Scenario 2: Ransomware encrypts your store. You discover your store is displaying an error or ransom message instead of your products. Response: disconnect the server from the network, contact your hosting provider, do not pay the ransom, assess your backup status to determine if you have a clean restore point, provision a clean server, restore from the most recent clean backup, change all credentials, close the vulnerability that allowed the ransomware (typically an unpatched vulnerability or compromised credential), bring the store back online, and verify data integrity. If customer data may have been exfiltrated before encryption, follow your breach notification procedures.
Scenario 3: Customer reports unauthorized account access. A customer contacts you saying purchases were made on their account that they did not authorize. Response: immediately secure the affected account by forcing a password reset and revoking all sessions, cancel any unfulfilled unauthorized orders, refund the customer for any unauthorized completed orders, investigate whether this is an isolated account takeover or part of a broader credential stuffing attack by checking login logs for the same IP across multiple accounts. If multiple accounts are affected, force password resets for all potentially compromised accounts and notify affected customers.
After the Incident
After the immediate crisis is resolved, conduct a post-incident review within one week while details are fresh. Document: how the incident was detected and by whom, the timeline from detection to containment to resolution, what worked well in the response, what could have been done faster or better, what the root cause was and how it was remediated, and what changes to your security posture will prevent recurrence. Update your incident response plan based on what you learned. If a detection gap allowed the breach to go unnoticed, add monitoring for that attack type. If containment took too long because of unclear procedures, document clearer steps. If notification was delayed because templates were not ready, prepare them now.

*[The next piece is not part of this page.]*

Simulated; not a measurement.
{"material": "amorphous SiO₂/largely crystalline HfO₂ with an oxide layer of 75% C and 25% Lu", "family": "dipole layers between amorphous silica and largely crystalline hafnia", "design": {"dopant": "Lu", "codopant": "C", "share": 75}, "added_cations_1e14_per_cm2": {"C": 5.44, "Lu": 1.81}, "method": "Learned potentials made this structure. NEP89 quenched the two films, and PET-MAD relaxed them, and then, with every mass set to 25 u, melted the middle of the stack at 5000 K, held it at 3200 K for 4.5 ps, cooled it to 1400 K in 9 ps and then to 100 K, and relaxed it. r²SCAN at 500 eV (PAW, Γ point, dipole correction) then relaxed it for up to 12 steps, towards 0.12 eV/Å. Atoms tagged 0 stayed where the potentials put them, and those tagged 2 moved as one body. The undoped stacks' and crystalline oxides' values were calculated beforehand in the DFT code, with the same PAW files. A threshold shift is the vacuum step of a blank, which is the same stack with a layer of HfO₂, less this stack's. In trials with C alone, no chain of bonds joined the silica to the hafnia in 12 of 16 cells. The shift of such a cell is that of two separate faces with the oxide between them, and not of a bonded gate stack. About half of the carbon was free CO₂.", "check_against_measurements": "This method missed its check: for six elements, differences between mean shifts were 0.32 V off, where 0.25 was allowed and predicting no change gives 0.44. That supports a large change's direction, and not its size. The other quantities are unchecked. No measured shift was compared for C. No measured shift was compared for Lu.", "limits": "There is no silicon channel, gate metal or fixed charge, and the layer was put at the interface by hand. The potentials have no explicit long-range electrostatics. PET-MAD's energies favour large dipoles more than r²SCAN's do, so it probably exaggerates differences between layers. The slab's free faces can set its gap. The melt's height is fixed by an assumed volume for each oxide, which the added thickness mostly repeats.", "note": "This is one small glass. Its step scatters from glass to glass by 0.6 to 1.2 V, depending on the layer, so only the mean of many is a prediction. A state's shares are as the DFT code divides it among the atoms, and another division would give other shares.", "zero_of_the_shifts": "The blank only adds HfO₂ to HfO₂, which should shift nothing, yet its vacuum step lies 0.26 ± 0.05 V from that of the stack with no layer, for an unknown cause. So the zero of these shifts is unsure by about that much, and those from the blank were mostly more negative than the measured ones.", "threshold_shift_of_all_cells_V": {"mean": -0.466, "standard_error": 0.112, "cells": 119, "mean_from_the_stack_with_no_layer": -0.196}, "r2SCAN": {"vacuum_step_hafnia_less_silica_eV": -2.316, "slab_gap_eV": 3.93, "highest_filled_state_shares": {"O": 0.95, "Si": 0.0, "Hf": 0.01, "C": 0.03, "Lu": 0.0}, "lowest_empty_state_shares": {"O": 0.39, "Si": 0.0, "Hf": 0.6, "C": 0.0, "Lu": 0.0}, "threshold_shift_V": 0.894, "largest_force_left_eV_per_angstrom": 0.456, "dopants": {"C": {"effective_coordination_number": 2.26, "oxygen_bond_angstrom": 1.198, "share_of_its_oxygens_on_Si": 0.0, "share_of_its_oxygens_on_Hf": 0.36}, "Lu": {"effective_coordination_number": 5.81, "oxygen_bond_angstrom": 2.183, "share_of_its_oxygens_on_Si": 0.0, "share_of_its_oxygens_on_Hf": 0.91}}, "Si_O_Si_bridges": 46, "oxygens_on_one_Si": 4, "O_O_bonds": 0}, "structure_from_the_learned_potentials": {"cell_angstrom": [10.5, 10.5, 30.0], "elements": "O O Si O O O O O O Si Si O Si Si Si O O O Si O O O Si O O O Si Si O O Si O O O Si O Si O O Si O O O O O Si O Si O Si Si O O Si Si Si O O O O O Si O O O O Si Si O O O O Hf Hf O Hf O O Hf O Hf O O Hf Hf O Hf O Hf O O O O O O Hf O O O O O Hf O Hf O O Hf Hf O O Hf O O O O O O O O O Hf O O O O Hf O O Hf Hf Hf O O Hf O Hf Hf O O O O O Hf O C O O O O O C C O O Lu O O O C Lu O O O C C O O", "tags": "10000100011111010100010000011110100100011101110110011100100100010010101011121212111122212122221111112211112121212221212212112212111122222222112211111111111111111111111", "positions_angstrom": [[5.175, 4.479, 10.115], [2.27, 1.735, 8.373], [4.449, 5.534, 6.175], [8.019, 7.15, 5.183], [8.524, 3.012, 6.407], [10.48, 5.451, 10.435], [5.318, 6.712, 5.434], [0.569, 9.319, 8.623], [6.514, 10.289, 7.673], [3.293, 0.904, 9.525], [2.001, 8.966, 11.271], [5.719, 8.352, 9.569], [3.065, 0.89, 12.704], [10.223, 10.193, 12.859], [6.81, 8.898, 8.49], [5.044, 0.365, 19.005], [5.598, 1.404, 5.81], [8.318, 9.06, 9.125], [6.651, 0.181, 6.075], [6.735, 7.722, 7.381], [9.37, 0.597, 7.826], [4.662, 1.064, 12.507], [8.494, 4.187, 7.52], [1.124, 5.967, 8.298], [9.398, 8.479, 6.874], [2.342, 7.92, 7.152], [1.857, 1.486, 6.785], [10.108, 3.853, 10.126], [4.888, 0.52, 9.941], [2.787, 0.209, 14.114], [8.501, 1.778, 11.879], [7.057, 4.287, 8.22], [3.31, 4.442, 11.955], [2.818, 5.676, 6.081], [5.484, 4.293, 8.565], [0.169, 0.729, 14.072], [4.62, 2.615, 6.308], [8.17, 0.663, 5.638], [8.886, 5.684, 7.104], [5.091, 8.211, 11.067], [2.436, 0.143, 11.167], [5.11, 6.62, 11.482], [1.88, 10.378, 6.553], [3.509, 8.454, 11.409], [1.058, 3.261, 10.549], [1.29, 6.28, 9.868], [4.791, 5.529, 7.771], [2.454, 3.162, 11.36], [5.903, 9.402, 11.826], [1.972, 9.331, 7.787], [1.638, 6.504, 6.832], [8.998, 3.144, 11.109], [3.189, 7.247, 17.213], [4.144, 5.419, 10.94], [9.27, 1.555, 6.503], [6.573, 7.714, 5.761], [1.229, 7.803, 10.431], [0.367, 1.914, 6.226], [4.869, 4.063, 5.576], [7.071, 1.277, 11.269], [4.868, 2.918, 7.909], [9.285, 6.987, 6.221], [3.149, 9.836, 8.779], [0.963, 5.782, 13.794], [9.59, 3.572, 8.548], [6.321, 9.27, 5.288], [5.671, 0.473, 11.359], [9.541, 9.507, 8.13], [3.41, 2.332, 10.391], [3.066, 2.214, 5.988], [2.866, 5.922, 10.076], [0.346, 6.641, 5.83], [6.631, 1.63, 19.478], [8.366, 4.226, 20.698], [10.0, 0.38, 21.146], [3.088, 0.661, 23.28], [6.722, 8.333, 20.371], [8.337, 9.753, 22.801], [4.976, 4.277, 20.504], [6.586, 7.348, 24.814], [1.612, 0.63, 15.696], [2.228, 2.275, 12.701], [10.075, 5.528, 21.21], [6.718, 6.69, 19.206], [10.087, 5.909, 23.291], [3.083, 4.535, 24.765], [8.341, 3.244, 24.388], [2.733, 1.312, 17.227], [4.839, 8.496, 24.385], [8.431, 5.632, 19.162], [1.339, 7.025, 22.999], [4.836, 1.78, 22.994], [4.838, 7.027, 22.996], [3.085, 9.785, 24.748], [9.98, 0.9, 16.511], [8.312, 9.515, 20.729], [3.926, 7.732, 20.174], [9.666, 0.621, 11.629], [8.322, 2.773, 19.046], [3.059, 5.853, 20.996], [10.086, 7.347, 24.814], [3.088, 5.908, 23.291], [1.762, 7.419, 20.06], [9.955, 1.548, 19.414], [6.658, 5.646, 21.128], [3.019, 0.25, 20.798], [6.587, 5.911, 23.288], [8.75, 0.574, 14.931], [10.091, 2.095, 24.808], [6.653, 0.424, 21.159], [8.338, 8.499, 24.386], [10.081, 7.459, 17.67], [8.342, 4.503, 22.808], [1.342, 1.779, 22.989], [1.333, 9.751, 22.801], [9.99, 2.979, 20.939], [6.59, 9.791, 24.757], [1.102, 9.325, 16.162], [4.843, 9.752, 22.802], [10.092, 4.537, 24.766], [10.067, 9.369, 17.341], [3.088, 2.091, 24.814], [3.22, 3.244, 20.674], [9.8, 8.251, 20.41], [4.833, 4.501, 22.809], [4.837, 3.244, 24.39], [8.279, 0.18, 19.084], [6.588, 4.538, 24.759], [3.336, 1.636, 19.091], [10.332, 6.505, 19.344], [1.288, 3.931, 20.655], [0.523, 10.299, 18.817], [8.336, 7.028, 22.997], [10.089, 0.66, 23.281], [6.587, 2.098, 24.81], [1.338, 8.495, 24.386], [6.587, 0.662, 23.283], [3.09, 7.345, 24.817], [10.087, 9.789, 24.756], [8.339, 1.779, 22.995], [1.32, 2.28, 19.35], [6.562, 8.208, 15.423], [1.34, 3.244, 24.387], [1.338, 4.5, 22.806], [6.297, 2.643, 15.43], [4.03, 9.263, 16.446], [6.888, 1.759, 15.932], [8.961, 9.558, 13.662], [5.029, 2.842, 18.951], [0.905, 9.159, 12.468], [1.938, 6.401, 13.91], [3.604, 8.249, 16.807], [6.608, 3.091, 20.922], [8.267, 1.918, 13.495], [4.926, 9.585, 20.637], [1.049, 4.995, 19.058], [2.918, 7.007, 14.014], [2.358, 4.773, 16.348], [7.199, 8.467, 16.4], [1.179, 9.514, 20.646], [5.716, 3.516, 14.973], [1.176, 2.992, 15.467], [7.087, 7.882, 17.58], [1.769, 3.891, 15.917], [2.933, 6.998, 20.385], [5.2, 5.536, 18.982], [8.148, 9.482, 16.391]]}, "structure_after_r2SCAN": {"cell_angstrom": [10.5, 10.5, 30.0], "elements": "O O Si O O O O O O Si Si O Si Si Si O O O Si O O O Si O O O Si Si O O Si O O O Si O Si O O Si O O O O O Si O Si O Si Si O O Si Si Si O O O O O Si O O O O Si Si O O O O Hf Hf O Hf O O Hf O Hf O O Hf Hf O Hf O Hf O O O O O O Hf O O O O O Hf O Hf O O Hf Hf O O Hf O O O O O O O O O Hf O O O O Hf O O Hf Hf Hf O O Hf O Hf Hf O O O O O Hf O C O O O O O C C O O Lu O O O C Lu O O O C C O O", "tags": "10000100011111010100010000011110100100011101110110011100100100010010101011121212111122212122221111112211112121212221212212112212111122222222112211111111111111111111111", "positions_angstrom": [[5.192, 4.481, 10.122], [2.27, 1.735, 8.373], [4.449, 5.534, 6.175], [8.019, 7.15, 5.183], [8.524, 3.012, 6.407], [10.49, 5.443, 10.443], [5.318, 6.712, 5.434], [0.569, 9.319, 8.623], [6.514, 10.289, 7.673], [3.276, 0.914, 9.508], [2.025, 8.976, 11.142], [5.717, 8.348, 9.56], [3.049, 0.868, 12.563], [10.138, 10.146, 12.61], [6.81, 8.898, 8.49], [5.036, -0.598, 18.437], [5.598, 1.404, 5.81], [8.319, 9.058, 9.126], [6.651, 0.181, 6.075], [6.735, 7.722, 7.381], [9.37, 0.597, 7.826], [4.651, 1.056, 12.462], [8.494, 4.187, 7.52], [1.124, 5.967, 8.298], [9.398, 8.479, 6.874], [2.342, 7.92, 7.152], [1.857, 1.486, 6.785], [10.092, 3.853, 10.135], [4.877, 0.54, 9.894], [2.698, -0.007, 13.83], [8.451, 1.774, 11.83], [7.057, 4.287, 8.22], [3.313, 4.43, 11.978], [2.818, 5.676, 6.081], [5.484, 4.293, 8.565], [0.041, 0.579, 13.922], [4.62, 2.615, 6.308], [8.17, 0.663, 5.638], [8.886, 5.684, 7.104], [5.1, 8.217, 11.057], [2.42, 0.172, 11.039], [5.087, 6.632, 11.494], [1.88, 10.378, 6.553], [3.528, 8.511, 11.389], [1.035, 3.246, 10.572], [1.312, 6.239, 9.856], [4.791, 5.529, 7.771], [2.445, 3.168, 11.361], [5.92, 9.423, 11.795], [1.972, 9.331, 7.787], [1.638, 6.504, 6.832], [8.972, 3.178, 11.143], [4.045, 7.275, 16.8], [4.153, 5.402, 10.957], [9.27, 1.555, 6.503], [6.573, 7.714, 5.761], [1.303, 7.776, 10.336], [0.367, 1.914, 6.226], [4.869, 4.063, 5.576], [7.03, 1.323, 11.184], [4.868, 2.918, 7.909], [9.285, 6.987, 6.221], [3.149, 9.836, 8.779], [0.933, 5.552, 14.002], [9.59, 3.572, 8.548], [6.321, 9.27, 5.288], [5.658, 0.484, 11.302], [9.541, 9.507, 8.13], [3.403, 2.347, 10.391], [3.066, 2.214, 5.988], [2.876, 5.854, 10.068], [0.346, 6.641, 5.83], [6.635, 0.658, 18.909], [8.365, 3.221, 20.068], [10.004, -0.662, 20.522], [3.085, -0.381, 22.672], [6.704, 7.347, 19.755], [8.334, 8.71, 22.193], [4.988, 3.327, 19.903], [6.583, 6.305, 24.206], [1.495, 0.127, 15.398], [2.222, 2.249, 12.691], [10.094, 4.516, 20.578], [6.748, 5.727, 18.591], [10.084, 4.866, 22.683], [3.08, 3.492, 24.157], [8.338, 2.202, 23.78], [2.815, 0.512, 16.809], [4.836, 7.453, 23.777], [8.438, 4.645, 18.512], [1.336, 5.982, 22.391], [4.833, 0.737, 22.386], [4.835, 5.984, 22.388], [3.082, 8.743, 24.14], [9.939, 0.314, 16.409], [8.325, 8.534, 20.116], [3.82, 6.77, 19.778], [9.616, 0.654, 11.456], [8.274, 1.825, 18.422], [2.997, 4.81, 20.394], [10.083, 6.304, 24.206], [3.085, 4.866, 22.683], [1.704, 6.376, 19.446], [9.943, 0.564, 18.681], [6.675, 4.662, 20.498], [3.018, -0.751, 20.275], [6.584, 4.869, 22.68], [8.659, 0.231, 14.766], [10.088, 1.052, 24.2], [6.647, -0.585, 20.569], [8.335, 7.456, 23.778], [10.37, 6.483, 16.993], [8.34, 3.461, 22.2], [1.339, 0.736, 22.381], [1.33, 8.708, 22.193], [9.944, 1.967, 20.294], [6.587, 8.748, 24.149], [1.002, 8.737, 15.435], [4.84, 8.709, 22.194], [10.089, 3.494, 24.157], [10.125, 8.363, 16.713], [3.084, 1.049, 24.206], [3.232, 2.282, 20.12], [9.752, 7.232, 19.699], [4.83, 3.458, 22.201], [4.834, 2.202, 23.781], [8.252, -0.775, 18.513], [6.585, 3.495, 24.151], [3.363, 0.699, 18.667], [10.327, 5.481, 18.669], [1.248, 2.922, 20.068], [0.565, 9.267, 18.192], [8.333, 5.985, 22.389], [10.086, -0.383, 22.673], [6.584, 1.055, 24.202], [1.335, 7.452, 23.778], [6.584, -0.381, 22.674], [3.087, 6.302, 24.209], [10.084, 8.746, 24.148], [8.336, 0.736, 22.386], [1.332, 1.225, 18.884], [6.567, 7.464, 15.014], [1.337, 2.201, 23.779], [1.335, 3.457, 22.198], [5.862, 1.709, 15.482], [4.498, 9.119, 15.451], [6.654, 0.9, 15.824], [8.872, 9.423, 13.327], [5.051, 1.907, 18.388], [0.85, 9.172, 12.247], [1.868, 6.232, 13.912], [4.282, 8.19, 16.111], [6.608, 2.11, 20.355], [8.197, 1.699, 13.46], [4.919, 8.576, 20.039], [1.012, 3.932, 18.417], [2.808, 6.902, 13.803], [2.763, 4.281, 16.023], [7.32, 7.688, 15.92], [1.178, 8.499, 20.035], [5.114, 2.506, 15.163], [1.252, 2.573, 15.594], [7.406, 7.012, 17.055], [2.013, 3.434, 15.824], [2.857, 5.984, 19.846], [5.189, 4.631, 18.396], [8.221, 8.741, 15.872]]}, "run_times": ["melt and quench of 2 cells with the learned potential PET-MAD, 64 runs (167 atoms): 2,391 to 5,762 s each on 4 vCPUs (AMD EPYC, Intel Xeon).", "r²SCAN relaxation, 122 runs (167 atoms): 195 to 1,183 s each on 16 vCPUs (AMD EPYC, Intel Xeon).", "HSE06 single point, 4 runs (167 atoms): 502 to 599 s each on 16 vCPUs (AMD EPYC).", "r²SCAN relaxation (167 atoms): 534 s on 16 vCPUs (AMD EPYC)."]}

0.64], ["O", 0.7049, 0.4335, 0.6924], ["Sm", 0.3223, 0.2282, 0.8312], ["Ge", 0.1413, 0.6189, 0.8001], ["Ge", 0.7763, 0.6494, 0.8937], ["O", 0.6223, 0.4501, 0.849], ["O", 0.8403, 0.6443, 0.6412], ["Ge", 0.8354, 0.7129, 0.7162], ["O", 0.9726, 0.6816, 0.7092], ["O", 0.1572, 0.032, 0.6893], ["O", 0.8963, 0.0407, 0.6812], ["O", 0.3907, 0.725, 0.8496], ["O", 0.1941, 0.3435, 0.9591], ["O", 0.5284, 0.497, 0.6445], ["Ge", 0.7518, 0.9807, 0.6603], ["O", 0.2784, 0.0331, 0.7432], ["Sm", 0.891, 0.4623, 0.7365], ["O", 0.5737, 0.9593, 0.818], ["Sm", 0.8249, 0.3795, 0.9337], ["Sm", 0.6739, 0.0254, 0.9342], ["O", 0.6517, 0.294, 0.7416], ["Sm", 0.9176, 0.1092, 0.7253], ["O", 0.1919, 0.3414, 0.6412], ["O", 0.5936, 0.1865, 0.9214], ["O", 0.8093, 0.2029, 0.9636], ["O", 0.7272, 0.6896, 0.6863], ["O", 0.7061, 0.4849, 0.9089], ["O", 0.4469, 0.2009, 0.696], ["Sm", 0.0001, 0.2483, 0.7966], ["Ge", 0.3272, 0.9715, 0.946], ["O", 0.19, 0.8103, 0.9605], ["Sm", 0.2121, 0.5015, 0.8634], ["Ge", 0.8504, 0.8304, 0.9487], ["Sm", 0.8457, 0.4611, 0.8386], ["O", 0.3649, 0.701, 0.6861], ["O", 0.2082, 0.1922, 0.7856], ["Ge", 0.8473, 0.2082, 0.8731], ["O", 0.6184, 0.6421, 0.8809], ["O", 0.3041, 0.9564, 0.9093], ["Ge", 0.1648, 0.6324, 0.939], ["O", 0.321, 0.5415, 0.7372], ["O", 0.0768, 0.4952, 0.7037], ["Sm", 0.7585, 0.8544, 0.7791], ["O", 0.2256, 0.5349, 0.9152], ["O", 0.9999, 0.008, 0.6369], ["O", 0.9113, 0.0029, 0.8128], ["O", 0.6108, 0.9451, 0.6855], ["Sm", 0.127, 0.8149, 0.8737], ["O", 0.4319, 0.2653, 0.8805], ["O", 0.8567, 0.0524, 0.8648], ["Sm", 0.4934, 0.3206, 0.9342], ["Ge", 0.3059, 0.0401, 0.7064], ["Sm", 0.1277, 0.6788, 0.674], ["Ge", 0.4918, 0.4507, 0.8763], ["Sm", 0.6415, 0.1475, 0.7824], ["O", 0.6687, 0.3545, 0.642], ["Ge", 0.6932, 0.53, 0.6611], ["O", 0.4323, 0.1469, 0.7944], ["O", 0.8562, 0.2122, 0.9096], ["O", 0.0391, 0.5886, 0.7708], ["Sm", 0.3381, 0.3223, 0.6723], ["O", 0.3266, 0.9074, 0.6906], ["O", 0.788, 0.558, 0.8021], ["Ge", 0.3252, 0.4902, 0.9409], ["O", 0.1365, 0.8473, 0.6414], ["O", 0.8373, 0.2439, 0.7034], ["O", 0.0235, 0.5163, 0.9613], ["O", 0.4747, 0.9712, 0.9614], ["Ge", 0.3951, 0.8539, 0.8261], ["O", 0.8577, 0.8631, 0.7346], ["O", 0.3314, 0.1225, 0.9605], ["Ge", 0.4365, 0.8602, 0.6659], ["O", 0.8006, 0.1445, 0.6414], ["O", 0.3183, 0.6472, 0.9602], ["Sm", 0.3954, 0.5489, 0.7821]]}, "definitions": "The barrier for holes is the channel's valence edge less the insulator's, and that for electrons is the insulator's conduction edge less the channel's. By our own rule, the glass's valence edge passes over one filled level for every 20 anions, which in oxides usually puts it 0.2 to 0.7 eV under the highest, and with nitrogen can put it further. Its conduction edge passes over up to as many empty levels that are spread over fewer than ten atoms.", "run_times": ["r²SCAN and HSE06 on the channel's crystal in our DFT code (4 atoms): 11 s on 16 vCPUs (Intel Xeon).", "melt, quench and vibrations of the glass with PET-MAD, 6 runs (99 atoms): 1,603 to 1,769 s each on 4 vCPUs (AMD EPYC).", "r²SCAN relaxation of the glass in our DFT code, 6 runs (99 atoms): 178 to 341 s each on 16 vCPUs (AMD EPYC, Intel Xeon).", "levels of the glass in our DFT code, once with HSE06 and twice with dielectric-dependent PBE0, 6 runs (99 atoms): 287 to 642 s each on 16 vCPUs (AMD EPYC, Intel Xeon).", "melt and quench of the insulator on the channel with PET-MAD, 10 runs (287 atoms): 807 to 1,542 s each on 16 vCPUs (AMD EPYC, Intel Xeon).", "r²SCAN relaxation of the stack in our DFT code, 10 runs (377 atoms): 390 to 853 s each on 16 vCPUs (AMD EPYC, Intel Xeon)."]}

Consider whether the incident reveals a systemic security gap that requires investment. A card skimmer incident might indicate you need regular vulnerability scanning and a quarterly security audit. A credential-stuffing attack might indicate you need bot detection and customer MFA. A ransomware incident almost certainly indicates you need better backup practices and server hardening. Use the incident as a catalyst for security improvements rather than a problem to forget once the immediate crisis is over.